The Princess was at the door, and welcomed me most affectionately, and with her were the other guests: the handsome Duchess d'Ossuna, Count Zichy, Count Kevenhüller, Count Fitz-James, and Commandant Duperré. The immense hall, which occupies the entire center of the house, has five windows giving out on the courtyard and five on the terrace, and is comfortably furnished with all kinds of arm-chairs, rugs, and so forth. A grand piano stood in one corner near the window, and over this window was an awning (an original idea of the Princess, to put an awning inside, instead of outside of the window). An unusually large table, covered with quaint books, periodicals, and the latest novels, stood in the middle of the room, and there were plants, palms, and flowers everywhere.
The Princess showed me the different rooms. Her boudoir was hung with embroidered satin. One room I liked particularly; the walls were covered with the coarsest kind of écru linen, on which were sewed pink pigeons cut out of cretonne; even the ceiling had its pigeons flying away in the distance. Another room was entirely furnished in cashmere shawls—a present from the Shah himself. There must have been a great many, to have covered the walls and all the divans.
Nowhere could the Princess have had such a chance to show what she could do as here, in the transforming of this barrack into a livable place. I admired everything immensely. She told me that she thought she was very practical, because, when they leave here, all the hangings can be taken down and folded and put away, so that the next year they are just as good as new.
They only stay here two months every year (July and August); the enormous display of flowers on the long terrace before the château is also temporary.

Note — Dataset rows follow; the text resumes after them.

Surrogate-model predictions

crystal, space group, system, method, remark, result
monoclinic HfO2, P21/c, complex of substitutional P on the Hf site and the H interstitial at nearest-neighbour separation, estimated HSE06, shallow levels aren't counted, 0/-2 ionization level above the VBM 4.5 eV
α-GaN, -, Cl_N-Na_i complex, ML-HSE06, shallow levels aren't counted, transition level above valence band (+3/+1) 2.54 eV
alpha-quartz SiO2, P3221, S on O's site next to Sb on Si's site, estimated HSE06, shallow levels aren't counted, +3/+1 thermodynamic level (from VBM) 0.06 eV
monoclinic ZrO2, P21/c, O_i interstitial beside aluminum at a zirconium site, estimated HSE06, shallow levels aren't counted, transition level for -1/-3 relative to the VBM 2.73 eV
zinc-blende InP, F-43m, F_P substitutional defect immediately neighbouring substitutional Si on the In site, ML-predicted HSE06, shallow levels aren't counted, +1/0 ionization level above the VBM 1.19 eV
"Hf0.5Zr0.5O2 in hafnia's polar orthorhombic form, with Hf and Zr in alternate (001) planes", -, I at a site normally held by O next to As on the O sublattice, surrogate HSE06, shallow levels aren't counted, ε(+2/0) − E_V 2.58 eV
wurtzite ZnO, -, Sb at a site normally held by Zn and an extra Mn atom between lattice sites on neighbouring sites, ML-HSE06, shallow levels aren't counted, energy of the +5/+3 transition above the valence band top 0.62 eV
"hafnon, HfSiO4", -, Nb atom occupying a Hf site next to a Si atom occupying a Hf site, surrogate HSE06, shallow levels aren't counted, thermodynamic 0/-1 level above the valence band 4.95 eV
2H-MoS2, P63/mmc, complex of F in place of one S atom and Sr replacing a Mo atom, ML-predicted HSE06, shallow levels aren't counted, +1/0 thermodynamic level (from VBM) 0.05 eV
bixbyite In2O3, Ia-3, extra Ni atom between lattice sites as a nearest neighbour of substitutional Sb on the In site, ML-estimated HSE06, shallow levels aren't counted, +3/+2 thermodynamic level (from VBM) 1.46 eV
4H-SiC, -, W-on-C substitution in the first coordination shell of the Al-on-Si substitution, surrogate HSE06, shallow levels aren't counted, ε(+1/0) − E_V 2.34 eV
rutile GeO2, -, complex of Sr in place of one Ge atom and a C interstitial, ML-HSE06, shallow levels aren't counted, +2/0 thermodynamic level (from VBM) 2.28 eV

There are at least four to five hundred pots of flowers, mostly geraniums, which make a brilliant effect for the time being, as long as the family are here; then they go back to the greenhouse.
Tea was served in the hall; every one was in the gayest of spirits, and crowded around the piano to hear Prince Metternich's last waltz, which was very inspiring. After the music was finished and the tea-table removed, I was shown to my rooms; I reached them by a tiny winding staircase, the walls of which were hung with Adrianople (turkey red), and covered with miniatures and fine engravings.